Emmaus Preston runs a shop at 49-50 Friargate, Preston.

Emmaus Sheffield is located on Cadman Street, a short walk from Sheffield Canal Basin. Emmaus Sheffield opened its shop in August 2007, and welcomed its first residents in January 2008.

Emmaus South Lambeth is located in West Norwood, London. They operate a furniture shop and a boutique, on Knights Hill, West Norwood, London, SE27. Emmaus South Lambeth are now also selling items on eBay (username emmaussouthlambeth) and have a Facebook and Twitter page. South Lambeth currently house 27 Companions, who live and work in the Community. Companions are responsible for the running of the business and are empowered to make decisions about the operating of the community. An article on Emmaus South Lambeth featutured in 'The Pavement' magazine in 2009 - http://www.thepavement.org.uk/story.php?story=817

Emmaus St. Albans is in St. Albans, Hertfordshire and houses 24 people. The Community runs two shops, one joined to the Community building and the other located 8 miles away in Batford. Emmaus St Albans can also be found on Facebook.

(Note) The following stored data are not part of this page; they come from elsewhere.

{"formula": "zinc-blende BP", "sg": "F-43m", "case": "interstitial Cr, with the pure elements as reservoirs", "xc": "HSE06", "remark": "a lower state may be missing; a hybrid suits this metal reservoir poorly; not checked against measurements", "energy of defect formation with the Fermi level at the gap centre [eV]": 4.43, "defect charge state q (EF at midgap) [e]": 0.00, "formation energy (charge +2, Fermi level at VBM) [eV]": 3.56, "formation energy (charge +1, Fermi level at VBM) [eV]": 3.65, "formation energy (charge 0, Fermi level at VBM) [eV]": 4.43}
{"formula": "PH3/monoclinic ZrO2(-111) adsorption system, bare surface", "case": "molecular adsorption, coverage 0.75 nm⁻²", "xc": "r²SCAN+rVV10", "slab deformation energy [eV]": 0.07, "adsorbate deformation energy [eV]": 0.05, "interaction energy of the strained adsorbate and surface in the distortion/interaction analysis [eV]": -0.82, "adsorption energy contribution from nonlocal vdW correlation [eV]": -0.17, "change in zero-point energy upon adsorption [eV]": 0.07, "highest normal-mode wavenumber of the adsorbate in the harmonic approximation [cm⁻¹]": 2463}
{"formula": "dissociation of adsorbed Co(CO)3 into adsorbed Co(CO)2 and CO on the Si-terminated CoSi2(111) surface", "xc": "r²SCAN+rVV10//rev-vdW-DF2", "remark": "this method puts whole depositions too far uphill", "energy of reaction with all species adsorbed separately [eV]": -1.40}
{"formula": "a-SiO2 (4.1 OH/nm²)", "case": "N atom (in C16H41HfN4; bonded to 2 C and Hf; N-C 1.45 to 1.46 Å, N-Hf 2.08 Å; one of 2 alike) of reacted Hf(NEt2)4 (turned into C16H41HfN4 (with H from the slab, on O)), at a coverage of 0.34/nm²", "xc": "r²SCAN on r²SCAN+rVV10 geometries", "remark": "one small patch, and a learned potential made the glass; the surface is metastable, as it has a lower form; other products may be lower", "Bader atomic charge q(N) in the electronic ground state [e]": -1.29, "Bader charge of N with the core hole (hole charge included) [e]": -1.21, "Bader electrons gained by the adsorbate upon core-hole creation (overestimates the charge transfer)": 0.07}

compound  space group  functional  minimum optical phonon frequency ω_min at the Γ point (imaginary modes negative) [1/cm]
trigonal ordered Si1.5Ge0.5C  No. 156  PET-OMat-S (machine-learned potential)  124.8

Computed values

* tetragonal Sn2Pb3S3Se2 (I4mm): HISS calculated band gap E_g 0.5 eV
* monoclinic magnesium metavanadate (C2/c): r²SCAN minimum interatomic distance 1.639 Å
* orthorhombic Al5Fe6Mn(010) surface (Cmmm), film 12.0 angstroms in thickness: PBEsol WF 4.7 eV
* CaMgP2Te5Se (P1): MACE-MPA-0+D3(BJ) (machine-learned potential) atomic volume 29 A^3/atom
* MgTiPdIn (P4mm), Cd substituting for In, 1 in 8: HSE06 electronic density of states near the Fermi level (within about 0.4 eV) 0.488 states/eV per atom
* monoclinic Fe4Si3Ge5 (C2): HSE06 orientationally averaged effective hole mass (harmonic average) 0.226 mₑ, FeGe2–FeSi2 mixing energy (P42/mnm endmembers as reference) 17.15 meV atom⁻¹
* BaLa2Zn3 (P4/mmm), neutral Zn vacancy (14-fold site), 24-atom cell: HSE06 electronic density of states near the Fermi level (within about 0.4 eV) 0.799 states/eV per atom
* hexagonal Co2La(11-20) surface (P6/mmm), film 7.8 angstroms in thickness: HSE06 (remark: doubtful: it includes the strain energy of another functional's geometry) surface energy γ 1.0 J m-2
* tetragonal Ni2MoTi3 (P4/mmm), neutral titanium vacancy defect (next to 4 Mo, 4 Ni and 6 Ti), vs. pure elements, 24 atoms/cell: MS0 (remark: doubtful: it includes the strain energy of another functional's geometry) energy of formation 3.0 eV
* trigonal Ge2As2Te5 (P-3m1): HSE06 calculated widest gap in the density of states around E_F 0.510 eV, calculated occupied-unoccupied gap 0.510 eV
* Ta2V3W (R-3m), neutral Ta-on-W antisite, 24-atom cell, from the pure elements: PBEsol energy of formation 0.6 eV
* MgAuAg3 (C2/c): r2SCAN+D4+SOC electronic density of states near the Fermi level (within about 0.4 eV) 0.262 states/eV per atom
* tetragonal HgZn2SnS4 (P-42m): PET-OMat-S (machine-learned potential) atomic volume 25 A^3/atom
* tetragonal EuLi2GeS4 (I-42m): HSE06 (remark: doubtful: it includes the strain energy of another functional's geometry) E_f -1.4 eV/atom
* tetragonal NiPd3Se4 (P4_2/m), bismuth dopant on a palladium site (site 1 of 2), on 1 of 12 sublattice sites: r²SCAN substitutional energy 0.9 eV
* Rh2CoTe4, (001)-oriented slab, thickness ≈ 12 Å, indices referred to the ordered cell, S substituted for the outermost Te: HSE06 electronic density of states near the Fermi level (within about 0.2 eV) 0.363 states/eV per atom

First-principles data

Within rVV10, Ca₂LaP₂ (space group R-3m, #166) is found to have a formation energy per atom of -1.2 eV/atom. TaTiWSi₆ (space group Fmm2, #42) was studied in rSCAN, where its formation energy per atom equals -0.3 eV/atom. YNbO4 (space group I41/amd) was studied in LDA (remark: doubtful: it includes the strain energy of another functional's geometry), where its formation energy per atom equals -3.4 eV/atom. V₂Pt (space group Fmmm, #69) was studied in MS1 (remark: doubtful: it includes the strain energy of another functional's geometry), where its formation energy per atom equals -0.5 eV/atom. Rb2Au2HfS4 (space group C222) was studied in PET-OMat-S (machine-learned potential), where its formation energy per atom equals -1.0 eV/atom. Ga₅BSb₆ (space group Pmm2, #25) was studied in r²SCAN+D3(BJ)-ATM, where its formation energy per atom equals -0.1 eV/atom. Cd₂Hg₃Te₅ (space group R3m, #160) was studied in PBEsol, where its formation energy per atom equals -0.2 eV/atom. Al₂Ga₃N₃O₃ (space group Pmm2, #25) was studied in MACE-MPA-0 (machine-learned potential), where its formation energy per atom equals -1.5 eV/atom.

Emmaus St. Martin's is located in Dover, Kent, fifteen minutes' walk from Dover Priory railway station. It houses 21 residents and also works to collect, refurbish and re-sell donated furniture.

Emmaus Village Carlton[4] is located in Bedfordshire, on the site of the old St Margaret's School in Carlton. It runs a second-hand shop selling bric-a-brac, jewellery and books, and also a furniture showroom.